UK free school meal allowances too low for healthy lunches, study finds

Free school meal allowances are not enough for students from lower-income backgrounds to buy healthy school lunches, research suggests.

The study, presented at the European Congress of Obesity (ECO), involved 42 pupils aged between 11 and 15 at seven schools across the UK.

The students were provided with a daily budget that was equivalent to the free school meal (FSM) allowance at their school, which was between £2.15 and £2.70. The pupils kept food diaries that detailed what they bought, the quality of the food and whether they felt full for the rest of the school day.

The researchers concluded that the allowance meant students were mainly restricted to meal deals, despite the fact that non-meal-deal items may have been healthier but more expensive.

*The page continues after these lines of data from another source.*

Relaxed surfaces of LaNiGaGe2 (I4mm)

Miller indices refer to the conventional cell with roughly a = 4.3 Å, c = 10.0 Å. A slab's termination, or an adsorbate's site, needn't be the most stable one. Unless it was free, the lattice is the bulk crystal's, which may come from another functional.

A (112) slab with H added as an adsorbate (Ga3Ge6HLa3Ni3), relaxed in RPBE with the first 9 atoms held:
16
Lattice="5.9011 0 0 0 6.2616 0 0 0 22.2196" pbc="T T F"
Ga 1.81 0 6.532
Ge 3.936 1.623 6.97
Ge 3.936 4.639 6.97
La 0.971 3.131 7.116
Ni 5.594 0 7.794
Ga 3.304 3.131 9.224
La 2.581 0 9.676
Ge 5.514 1.565 9.687
Ge 5.514 4.696 9.687
Ni 1.231 3.116 10.371
Ga 5.125 0.085 12.189
La 4.161 3.215 12.258
Ge 1.155 4.525 12.344
Ge 1.293 1.698 12.41
Ni 2.832 6.147 12.727
H 3.749 5.26 13.617

A (112) slab with H added as an adsorbate (Ga3Ge6HLa3Ni3), relaxed in RPBE with the first 9 atoms held:
16
Lattice="5.9011 0 0 0 6.2616 0 0 0 22.2196" pbc="T T F"
Ga 1.81 0 6.532
Ge 3.936 1.623 6.97
Ge 3.936 4.639 6.97
La 0.971 3.131 7.116
Ni 5.594 0 7.794
Ga 3.304 3.131 9.224
La 2.581 0 9.676
Ge 5.514 1.565 9.687
Ge 5.514 4.696 9.687
Ni 1.224 3.131 10.364
Ga 5.17 0 12.22
La 4.188 3.131 12.244
Ge 1.256 1.723 12.383
Ge 1.256 4.538 12.383
Ni 2.861 0 12.708
H 3.988 0 13.78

They also found that the students felt under pressure to make quick decisions that may not have been the healthiest due to the limited amount of time they had during their break, leading them to “grab and go”.

In most schools the students were not able to access their school meal allowance before lunch, meaning they were often hungry during the morning break.

The study also found there was a lack of fresh fruit, vegetables and salad available in schools, and that in four of the schools no fruit was bought by the students taking part in the study.

Dr Sundus Mahdi, of the University of York, said the findings showed that under the current FSM allowance the students were restricted to buying meal deals that were not necessarily the healthiest option.

“What we also found was that non-meal-deal items were generally more expensive but they can also be healthier, which is also very relevant in terms of what we are seeing now with the cost of living and inflation that healthier food just tends to be more expensive,” Mahdi said.

“Unfortunately, the portion sizes given to some pupils were not enough to sustain them during the school day. There was actually one participant that said that during the week they actually brought a packed lunch with them in addition to their free school meal allowance, because it just wasn’t filling them up.”

She said there was agreement among the researchers and participants that the FSM allowance needed to be increased so that students would be able “to buy a more filling meal and to not go hungry throughout the school day”.

The researchers also called for an amendment to the school food standard so that schools have to include two portions of vegetables with every meal.

Separate research by the Food Foundation suggests it is 45% more expensive for parents to provide their children with a healthy packed lunch compared with a less nutritious one.

Out of five supermarket chains, Aldi had the largest gap (77%) between the cost of a healthy and unhealthy packed lunch, at £10.08 and £5.68 respectively. Tesco had the smallest gap, at 9%, with the healthy option costing £8.56 compared to the unhealthy alternative at £7.82.

Prof Maria Bryant, the chief investigator, said: “We know that 30% of daily meal intake in primary schoolchildren happens during the school day, so it’s a substantial part of food intake. Poor meal choice often is a result of a lack of funding and often driven by contracts and procurement processes.”

About 1.9 million children are eligible for free schools meals in England. To be eligible, a household must earn less than £7,400 after tax and before benefits.